By Staff writer
Institute of International Finance also says aggregated current account surplus of GCC to shrink to $40bn from $266bn last year
Oil exports in the Middle East and North Africa are expected to decline by $300 billion in 2015 due to the recent slump in prices, according to the Institute of International Finance (IIF).
For the GCC, the aggregated current account surplus will shrink from $266 billion in 2014 to about $40 billion in 2015, and the fiscal position will shift from a surplus of 4.6 percent of GDP to a deficit of 7.4 percent, the IIF said in a new report.
It also reduced its growth forecast for the Gulf region by 0.4 percentage points to 3.4 percent in 2015. However, outside the oil sector growth will remain strong at 4.5 percent, only slightly lower than last year, the report said.

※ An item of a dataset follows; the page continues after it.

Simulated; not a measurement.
{"formula": "In3Al13S21", "space_group": "Cm", "property": "Bader charges", "method": {"name": "r²SCAN, with Bader's analysis of the density", "program": "our DFT code", "known_error": "In our tests on over 100 crystals, our DFT code's and VASP's mean charges of an element differed by 0.01 e in the median, and by about 0.3 e at most, in perchlorates, where our DFT code's match a calculation with all the electrons."}, "notes": ["Sites are numbered by element in the order of the structure's list, and are given only where an element's atoms differ by 0.05 e or more.", "A Bader charge is not an oxidation state: in a salt it's usually smaller, and in an alloy it also counts how the atoms share the space.", "Our own script averages the atoms' charges, and gives any maximum of the density on a bond between two like atoms of a non-metal or metalloid to those atoms.", "The remaining notes are on the crystal's structure and ground state.", "The gap in r²SCAN is typically 20 to 30% too narrow, by our tests."], "structure": {"cell": {"a": 25.414, "b": 14.998, "c": 9.304, "beta": 103.47}, "sites": [["In", "2a", 0, 0, 0], ["In", "2a", 0.0594, 0, 0.5129], ["In", "2a", 0.2755, 0, 0.5801], ["In", "2a", 0.3516, 0, 0.1586], ["In", "2a", 0.627, 0, 0.3152], ["In", "2a", 0.7593, 0, 0.9954], ["Al", "2a", 0.5812, 0, 0.8566], ["Al", "2a", 0.8884, 0, 0.5281], ["Al", "4b", 0.0116, 0.3713, 0.5149], ["Al", "4b", 0.0236, 0.2504, 0.1981], ["Al", "4b", 0.0851, 0.2662, 0.8666], ["Al", "4b", 0.1429, 0.2535, 0.5306], ["Al", "4b", 0.1546, 0.122, 0.1954], ["Al", "4b", 0.2043, 0.1243, 0.8536], ["Al", "4b", 0.2596, 0.3756, 0.5068], ["Al", "4b", 0.2723, 0.2489, 0.1971], ["Al", "4b", 0.3341, 0.254, 0.8647], ["Al", "4b", 0.389, 0.2656, 0.5297], ["Al", "4b", 0.4, 0.3727, 0.1883], ["Al", "4b", 0.453, 0.1267, 0.8539], ["S", "2a", 0.1133, 0, 0.2514], ["S", "2a", 0.2517, 0, 0.9193], ["S", "2a", 0.5005, 0, 0.9326], ["S", "2a", 0.5568, 0, 0.6022], ["S", "2a", 0.8081, 0, 0.603], ["S", "2a", 0.8665, 0, 0.2726], ["S", "4b", -0.0033, 0.3781, 0.274], ["S", "4b", 0.0055, 0.2525, 0.9404], ["S", "4b", 0.063, 0.2523, 0.6131], ["S", "4b", 0.116, 0.2445, 0.2762], ["S", "4b", 0.1269, 0.1331, 0.9401], ["S", "4b", 0.131, 0.3852, 0.9497], ["S", "4b", 0.18, 0.1229, 0.6085], ["S", "4b", 0.1849, 0.3815, 0.5916], ["S", "4b", 0.2415, 0.3764, 0.2614], ["S", "4b", 0.2437, 0.1213, 0.2714], ["S", "4b", 0.2544, 0.2478, 0.9407], ["S", "4b", 0.3105, 0.2534, 0.6079], ["S", "4b", 0.3659, 0.2479, 0.2782], ["S", "4b", 0.3703, 0.3827, 0.9462], ["S", "4b", 0.3759, 0.1237, 0.9218], ["S", "4b", 0.434, 0.1327, 0.6005], ["S", "4b", 0.4387, 0.3819, 0.6085], ["S", "4b", 0.4904, 0.3787, 0.2557]], "relaxed_in": "r²SCAN", "starting_structure": "a guess, made by putting other elements into another crystal's structure, and relaxing or resizing it with learned potentials"}, "values": {"mean_charges_e": {"In": 0.75, "Al": 2.34, "S": -1.56}, "charges_of_unlike_sites_e": {"S1": -1.5, "S2": -1.51, "S3": -1.6, "S4": -1.61, "S5": -1.59, "S6": -1.61, "S7": -1.52, "S8": -1.59, "S9": -1.6, "S10": -1.61, "S11": -1.6, "S12": -1.53, "S13": -1.52, "S14": -1.5, "S15": -1.53, "S16": -1.54, "S17": -1.6, "S18": -1.6, "S19": -1.61, "S20": -1.52, "S21": -1.52, "S22": -1.6, "S23": -1.53, "S24": -1.51}, "mean_basin_volumes_Å3": {"In": 33.4, "Al": 5.2, "S": 33.0}}, "ground_state": {"method": "r²SCAN", "program": "our DFT code", "energy_above_hull_meV_per_atom": 7, "magnetic_order": "none"}, "run_times": {"this_property": ["Our DFT code, r²SCAN single point with Bader charges (74 atoms, 32 k-points): 1.9 min on 16 vCPUs (AMD EPYC)."]}}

"While overall growth in the oil exporters will moderate and the large fiscal surpluses will decline or shift to significant deficits, low oil prices may encourage an acceleration and deepening of structural reform efforts to improve energy efficiency and diversify their economies," the IIF said.
It added that non-oil countries in the region will benefit from the fall in oil prices through reduced oil import bills and lower fuel subsidies.
In its baseline forecast, the IIF said the price of Brent oil is projected to average $60 per barrel in 2015 and $72 per barrel in 2016.
Oil prices could be lower if sanctions on Iranian crude oil exports start to be lifted after end-June of this year and if Libya’s oil production recovers significantly, the report added.
For the short term, the IIF said ample public foreign assets and low debt in the GCC countries will mitigate the adverse impact of low oil prices on economic activity and allow public spending to continue growing, albeit at a lower pace than in recent years.
The report noted: "If the oil slump continues beyond the near term, we expect most oil exporters to move more seriously towards a fiscal consolidation stance to avoid a significant rundown of foreign assets.
"Low-priority projects could be postponed or phased over time without impeding longer-term growth prospects or diversification efforts.
"The tax base could be broadened, including through the introduction of a value–added tax (VAT) that would provide additional sources of non-oil revenue and thus reduce the burden of adjustment needed on the expenditure side. More importantly, the rapid pace of growth in domestic consumption of petroleum products could be reduced."
The IIF added that banking systems in the GCC, with relatively limited reliance on external funding and comfortable liquidity, should be reasonably resilient to low oil prices in the next couple of years.
"The expected modest increase in interest rates in the US during the second half of this year and further increases in 2016 may tighten financial conditions in the GCC countries because of their exchange rate peg, and eventually lead to some deceleration in the growth of credit to the private sector."